However, they are also on the frontline of the climate crisis due to their sensitivity to warming seas. As much as 50 per cent of our coral reefs have already been lost. According to recent reports by the Intergovernmental Panel on Climate Change (IPCC), up to 90 per cent of reef-building corals could be lost by 2050, even if warming is limited to an increase of 1.5°C.
We can’t afford to lose this valuable ecosystem. As we strive to accelerate climate action to halt global warming, there is great urgency to protect our remaining reefs. How to do this is the subject of a new report by the United Nations Environment Programme (UNEP) and the International Coral Reef Initiative (ICRI), which concludes that well-planned, well-funded and long-term coral reef restoration can be a useful tool to support coral reef resilience.
The report entitled, Coral reef restoration as a strategy to improve ecosystem services, aims to assist practitioners, managers, and decision-makers to consider whether and how to use coral reef restoration as a strategy to protect coral reefs locally, regionally and globally.

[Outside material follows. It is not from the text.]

We ran DFT (r2SCAN) on a neutral Y antisite on the Sn site (Y_Sn) in YAl4Sn (space group F-43m) (48-atom cell) and found that its N(E) within ~0.4 eV of EF is 0.519 states/eV per atom. We ran rVV10 on a Pb dopant on an Al site (Pb_Al) in TiNb2Ru4Al (space group R-3m) (1 in 4) and found that its N(E) within ~0.4 eV of EF is 0.739 states/eV per atom. When a Pt dopant on a Pd site (Pt_Pd) in B20 PdAl (1 in 16) is calculated with DFT (PBEsol), the N(E) within ~0.4 eV of EF is 0.270 states/eV per atom. We ran HSEsol on a neutral vacancy on the Ti sublattice (V_Ti) (7-fold site) in Ti4CuSi4 (space group C2/m) (27-atom cell) and found that its N(E) within ~0.4 eV of EF is 0.385 states/eV per atom. We ran hybrid DFT (HSE06) on MoIr3 (space group P63/mmc) and found that its N(E) within ~0.4 eV of EF is 0.484 states/eV per atom. We ran DFT (PBEsol) on a Sn dopant on a Mg site (Sn_Mg) in MgRuIrGe (space group F-43m) (1 in 8) and found that its N(E) within ~0.4 eV of EF is 0.315 states/eV per atom. When La2Pt4Al3Sn (space group P-4m2) is calculated with DFT (r2SCAN), the N(E) within ~0.4 eV of EF is 0.533 states/eV per atom. When a neutral B interstitial in Y6PdIn2 (space group P-62m) (27-atom cell) is calculated with DFT (PBEsol), the N(E) within ~0.4 eV of EF is 1.187 states/eV per atom. When a B dopant on an Al site (B_Al) in Zr5AlSn3 (space group P6_3/mcm) (1 in 4) is calculated with DFT (PBEsol), the N(E) within ~0.4 eV of EF is 0.652 states/eV per atom. We ran GFN1-xTB (tight binding) on a Te dopant on a Se site (Te_Se) (next to 1 Ti and 2 W) in W2TiMoSe8 (space group Pmm2) (1 in 16) (remark: doubtful: the cell isn't fully relaxed) and found that its N(E) within ~0.4 eV of EF is 0.451 states/eV per atom. When LaY2Ga6 (space group P-31m) is calculated with DFT (PBEsol), the N(E) within ~0.4 eV of EF is 0.479 states/eV per atom. We ran DFT (r2SCAN) on a Mn dopant on a Fe site (Mn_Fe) (site 4 of 4) in NbMo3Fe8 (space group P3m1) (1 in 24) (remark: doubtful) and found that its N(E) within ~0.4 eV of EF is 0.833 states/eV per atom, its near-EF spin polarization is -2.28 %, its total magnetization of the cell is 56.7 μB and its maximum local spin moment is 3.033 μB.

The report suggests coral reef restoration strategies follow four critical principles: 1) planning and assessing around specific goals and objectives, 2) identifying adaptive strategies to mitigate risks, 3) engaging local stakeholders and communities in all stages of the restoration efforts, and 4) developing long-term monitoring plans to allow for adaptive management and to improve the understanding of restoration effectiveness for specific goals.